The United States counted heavily on technology to overcome the large numbers of communist soldiers and guerrilla fighters in its defense of the Republic of Vietnam. This applied particularly to the U.S. Air Force, whose unofficial presence presaged the United States’ formal introduction of ground combat troops on March 8,1965, and whose last combat missions were flown after the fall of Saigon on April 30, 1975.

The years in between saw a wide variety of special operations conducted by highly skilled units of the Air Force.

The first such unit was the 4400th Combat Crew Training Squadron, formed on Oct.1, 1961, in response to the activation of the South Vietnamese National Liberation Front, or Viet Cong, in 1960. Equipped with 16 B-26 Intruder bombers, armed T-28 Trojan trainers and SC-47 transports, the “Jungle Jim” squadron’s task, dubbed Operation Farm Gate, was ostensibly to train pilots for South Vietnam’s air force.

In practice, anyone from the already-qualified Col. Nguyen Cao Ky, a future vice president, to an available South Vietnamese soldier sat behind the American pilot with standing orders of “don’t touch anything.” From its first “training” mission on Dec. 19, 1961, to July 28, 1963, when the pretense was dropped and the unit was redesignated the 1st Air Commando Squadron, the 4400th Squadron provided effective close support for the Army of the Republic of Vietnam.
..........
* WHAT THE TASK REQUIRES *
List every aircraft model with which, according to the text on U.S. Air Force special operations in Vietnam, the 4400th Combat Crew Training Squadron was equipped.

* DATA EXTRACT *
..........
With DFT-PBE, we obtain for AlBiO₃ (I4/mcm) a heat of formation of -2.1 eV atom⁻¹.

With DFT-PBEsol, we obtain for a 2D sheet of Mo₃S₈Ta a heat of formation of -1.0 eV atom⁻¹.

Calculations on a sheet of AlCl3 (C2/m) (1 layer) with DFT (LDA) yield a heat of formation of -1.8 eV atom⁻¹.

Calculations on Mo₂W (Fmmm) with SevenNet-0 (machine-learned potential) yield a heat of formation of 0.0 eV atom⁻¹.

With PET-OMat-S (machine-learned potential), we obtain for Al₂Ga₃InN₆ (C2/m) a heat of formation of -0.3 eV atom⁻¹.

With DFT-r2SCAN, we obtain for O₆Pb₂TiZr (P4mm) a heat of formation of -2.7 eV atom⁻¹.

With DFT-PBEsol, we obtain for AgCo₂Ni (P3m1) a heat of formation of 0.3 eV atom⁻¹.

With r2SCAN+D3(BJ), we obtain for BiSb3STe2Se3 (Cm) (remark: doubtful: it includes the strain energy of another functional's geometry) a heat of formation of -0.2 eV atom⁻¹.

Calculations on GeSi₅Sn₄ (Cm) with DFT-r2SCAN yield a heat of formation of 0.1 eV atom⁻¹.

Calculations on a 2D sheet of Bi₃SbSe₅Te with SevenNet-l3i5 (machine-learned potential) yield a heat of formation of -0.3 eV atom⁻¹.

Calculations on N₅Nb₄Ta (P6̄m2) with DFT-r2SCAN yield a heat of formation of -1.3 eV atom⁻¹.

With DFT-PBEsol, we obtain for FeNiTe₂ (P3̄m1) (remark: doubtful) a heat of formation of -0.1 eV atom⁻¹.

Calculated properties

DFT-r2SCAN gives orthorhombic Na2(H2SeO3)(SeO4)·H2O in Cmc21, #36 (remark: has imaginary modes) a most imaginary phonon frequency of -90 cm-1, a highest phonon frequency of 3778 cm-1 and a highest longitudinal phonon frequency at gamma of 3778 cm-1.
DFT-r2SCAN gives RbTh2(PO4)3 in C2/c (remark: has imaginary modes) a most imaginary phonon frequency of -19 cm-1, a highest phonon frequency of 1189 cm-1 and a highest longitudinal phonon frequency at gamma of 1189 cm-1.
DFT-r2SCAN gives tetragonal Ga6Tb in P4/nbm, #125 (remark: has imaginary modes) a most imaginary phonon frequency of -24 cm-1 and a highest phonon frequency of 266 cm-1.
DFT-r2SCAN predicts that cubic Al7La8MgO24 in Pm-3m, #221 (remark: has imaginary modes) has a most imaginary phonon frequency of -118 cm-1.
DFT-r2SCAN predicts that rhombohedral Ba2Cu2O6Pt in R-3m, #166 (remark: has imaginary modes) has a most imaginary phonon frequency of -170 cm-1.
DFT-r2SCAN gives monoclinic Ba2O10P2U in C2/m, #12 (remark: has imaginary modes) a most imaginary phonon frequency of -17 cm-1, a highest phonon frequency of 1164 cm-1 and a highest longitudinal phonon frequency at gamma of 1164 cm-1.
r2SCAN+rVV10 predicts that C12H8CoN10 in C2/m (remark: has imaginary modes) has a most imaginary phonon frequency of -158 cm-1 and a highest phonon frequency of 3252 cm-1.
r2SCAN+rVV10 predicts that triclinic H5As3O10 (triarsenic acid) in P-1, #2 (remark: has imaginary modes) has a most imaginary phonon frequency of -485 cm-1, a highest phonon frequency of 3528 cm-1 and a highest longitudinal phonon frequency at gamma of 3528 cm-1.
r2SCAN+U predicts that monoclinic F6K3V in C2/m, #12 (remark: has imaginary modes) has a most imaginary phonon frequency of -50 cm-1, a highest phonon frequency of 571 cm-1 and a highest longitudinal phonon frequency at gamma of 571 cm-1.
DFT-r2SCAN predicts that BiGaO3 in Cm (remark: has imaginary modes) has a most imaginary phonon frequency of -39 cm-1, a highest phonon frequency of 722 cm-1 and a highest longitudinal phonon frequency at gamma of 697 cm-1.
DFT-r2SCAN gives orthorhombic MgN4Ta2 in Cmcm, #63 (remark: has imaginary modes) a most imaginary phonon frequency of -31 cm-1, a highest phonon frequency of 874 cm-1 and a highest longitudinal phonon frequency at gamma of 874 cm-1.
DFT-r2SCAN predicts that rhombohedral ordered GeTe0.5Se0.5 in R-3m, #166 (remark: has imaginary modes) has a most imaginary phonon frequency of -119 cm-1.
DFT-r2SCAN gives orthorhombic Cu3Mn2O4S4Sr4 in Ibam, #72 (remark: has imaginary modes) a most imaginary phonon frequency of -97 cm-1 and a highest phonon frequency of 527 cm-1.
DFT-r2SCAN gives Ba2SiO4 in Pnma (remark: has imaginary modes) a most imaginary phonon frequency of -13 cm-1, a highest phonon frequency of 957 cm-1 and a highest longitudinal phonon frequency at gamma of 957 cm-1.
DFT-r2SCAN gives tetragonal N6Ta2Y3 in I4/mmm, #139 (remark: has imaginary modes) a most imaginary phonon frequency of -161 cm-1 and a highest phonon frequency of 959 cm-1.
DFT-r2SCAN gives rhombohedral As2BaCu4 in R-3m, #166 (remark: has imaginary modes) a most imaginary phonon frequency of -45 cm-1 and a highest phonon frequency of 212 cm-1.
..........
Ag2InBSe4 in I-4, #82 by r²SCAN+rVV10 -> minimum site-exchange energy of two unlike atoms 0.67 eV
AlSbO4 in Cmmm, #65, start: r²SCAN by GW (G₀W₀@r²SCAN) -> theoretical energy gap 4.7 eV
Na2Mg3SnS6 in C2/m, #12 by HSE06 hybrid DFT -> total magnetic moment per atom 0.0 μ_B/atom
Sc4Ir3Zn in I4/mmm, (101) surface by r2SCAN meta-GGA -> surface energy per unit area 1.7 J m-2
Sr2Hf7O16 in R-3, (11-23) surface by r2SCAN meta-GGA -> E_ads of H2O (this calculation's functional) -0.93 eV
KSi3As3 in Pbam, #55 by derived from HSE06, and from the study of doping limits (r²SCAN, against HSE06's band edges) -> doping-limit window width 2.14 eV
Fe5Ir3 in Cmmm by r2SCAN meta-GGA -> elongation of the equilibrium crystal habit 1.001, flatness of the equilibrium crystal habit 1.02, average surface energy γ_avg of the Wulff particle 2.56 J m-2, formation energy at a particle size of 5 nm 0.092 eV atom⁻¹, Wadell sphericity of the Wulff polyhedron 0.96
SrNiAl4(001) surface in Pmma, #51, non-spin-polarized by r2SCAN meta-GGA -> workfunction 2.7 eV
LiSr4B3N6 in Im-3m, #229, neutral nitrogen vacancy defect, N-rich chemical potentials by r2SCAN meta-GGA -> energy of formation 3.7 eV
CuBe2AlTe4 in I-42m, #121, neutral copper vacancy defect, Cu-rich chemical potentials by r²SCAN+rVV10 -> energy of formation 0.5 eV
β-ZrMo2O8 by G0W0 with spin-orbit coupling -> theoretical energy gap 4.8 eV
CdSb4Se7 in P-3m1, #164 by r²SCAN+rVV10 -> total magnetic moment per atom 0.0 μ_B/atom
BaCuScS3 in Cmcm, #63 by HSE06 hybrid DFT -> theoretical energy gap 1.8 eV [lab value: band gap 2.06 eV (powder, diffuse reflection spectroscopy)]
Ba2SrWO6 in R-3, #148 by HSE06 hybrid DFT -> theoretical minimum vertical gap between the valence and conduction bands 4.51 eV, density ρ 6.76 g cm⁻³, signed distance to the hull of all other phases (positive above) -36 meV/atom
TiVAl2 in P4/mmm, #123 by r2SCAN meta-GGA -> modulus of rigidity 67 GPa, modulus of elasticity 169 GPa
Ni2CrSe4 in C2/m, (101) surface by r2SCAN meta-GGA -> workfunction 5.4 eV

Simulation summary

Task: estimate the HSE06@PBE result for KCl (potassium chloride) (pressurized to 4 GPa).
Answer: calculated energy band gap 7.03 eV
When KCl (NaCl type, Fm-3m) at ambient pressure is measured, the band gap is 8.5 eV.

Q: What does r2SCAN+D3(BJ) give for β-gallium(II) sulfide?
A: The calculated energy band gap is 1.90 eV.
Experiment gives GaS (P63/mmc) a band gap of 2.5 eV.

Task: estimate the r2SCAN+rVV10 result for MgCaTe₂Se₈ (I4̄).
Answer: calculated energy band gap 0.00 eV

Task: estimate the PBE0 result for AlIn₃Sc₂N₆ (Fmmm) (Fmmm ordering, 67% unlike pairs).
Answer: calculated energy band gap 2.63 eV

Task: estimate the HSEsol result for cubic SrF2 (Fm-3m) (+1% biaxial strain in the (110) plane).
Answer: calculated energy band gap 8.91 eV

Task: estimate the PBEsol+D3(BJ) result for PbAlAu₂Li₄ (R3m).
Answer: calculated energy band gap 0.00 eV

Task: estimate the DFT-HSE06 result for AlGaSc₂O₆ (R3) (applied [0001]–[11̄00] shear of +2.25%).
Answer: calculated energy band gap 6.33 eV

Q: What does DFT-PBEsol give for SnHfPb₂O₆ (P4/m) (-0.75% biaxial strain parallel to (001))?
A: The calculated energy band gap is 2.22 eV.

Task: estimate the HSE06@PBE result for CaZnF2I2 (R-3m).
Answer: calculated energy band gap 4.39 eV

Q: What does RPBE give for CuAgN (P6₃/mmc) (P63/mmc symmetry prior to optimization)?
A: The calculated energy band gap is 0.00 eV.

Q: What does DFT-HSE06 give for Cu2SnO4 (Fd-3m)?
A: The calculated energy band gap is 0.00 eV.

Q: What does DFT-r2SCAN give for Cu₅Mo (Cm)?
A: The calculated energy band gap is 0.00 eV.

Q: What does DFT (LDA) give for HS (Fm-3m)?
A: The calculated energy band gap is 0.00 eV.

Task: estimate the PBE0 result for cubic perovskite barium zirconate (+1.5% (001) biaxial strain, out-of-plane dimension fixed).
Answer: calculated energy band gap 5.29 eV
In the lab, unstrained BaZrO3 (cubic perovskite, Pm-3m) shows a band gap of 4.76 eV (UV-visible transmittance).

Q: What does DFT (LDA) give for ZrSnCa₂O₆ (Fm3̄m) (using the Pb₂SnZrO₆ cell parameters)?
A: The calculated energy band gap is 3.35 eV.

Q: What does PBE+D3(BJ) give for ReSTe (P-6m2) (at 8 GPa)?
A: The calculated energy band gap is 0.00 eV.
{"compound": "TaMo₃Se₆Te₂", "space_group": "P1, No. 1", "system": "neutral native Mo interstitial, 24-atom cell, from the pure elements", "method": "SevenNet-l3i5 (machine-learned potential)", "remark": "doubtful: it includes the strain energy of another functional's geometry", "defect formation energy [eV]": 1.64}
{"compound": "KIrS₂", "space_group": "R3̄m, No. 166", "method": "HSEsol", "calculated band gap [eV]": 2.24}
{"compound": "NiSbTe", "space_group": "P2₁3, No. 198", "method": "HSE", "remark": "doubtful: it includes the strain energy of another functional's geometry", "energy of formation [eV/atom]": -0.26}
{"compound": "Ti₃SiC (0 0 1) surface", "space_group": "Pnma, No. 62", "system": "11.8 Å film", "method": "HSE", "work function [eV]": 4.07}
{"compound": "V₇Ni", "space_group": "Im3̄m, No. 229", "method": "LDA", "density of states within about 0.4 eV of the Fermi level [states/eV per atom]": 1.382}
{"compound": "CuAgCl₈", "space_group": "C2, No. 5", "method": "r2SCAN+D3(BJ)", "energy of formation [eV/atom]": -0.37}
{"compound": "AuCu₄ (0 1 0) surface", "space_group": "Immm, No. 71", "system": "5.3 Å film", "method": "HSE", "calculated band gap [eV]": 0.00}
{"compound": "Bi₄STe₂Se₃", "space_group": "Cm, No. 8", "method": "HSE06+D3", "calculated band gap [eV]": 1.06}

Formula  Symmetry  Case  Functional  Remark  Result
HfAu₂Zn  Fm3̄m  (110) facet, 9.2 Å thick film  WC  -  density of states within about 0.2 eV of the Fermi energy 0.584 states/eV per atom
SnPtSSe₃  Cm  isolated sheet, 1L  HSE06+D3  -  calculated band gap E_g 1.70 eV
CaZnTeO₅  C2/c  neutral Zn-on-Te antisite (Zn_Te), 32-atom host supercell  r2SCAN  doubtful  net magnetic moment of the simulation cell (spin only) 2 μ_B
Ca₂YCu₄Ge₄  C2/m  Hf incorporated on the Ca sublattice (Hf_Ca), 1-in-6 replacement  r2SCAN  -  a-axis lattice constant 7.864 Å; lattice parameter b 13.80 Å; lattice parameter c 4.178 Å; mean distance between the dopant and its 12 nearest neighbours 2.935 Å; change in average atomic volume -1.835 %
..........
* OUTPUT FOR THIS EXERCISE *
B-26 Intruder, T-28 Trojan, SC-47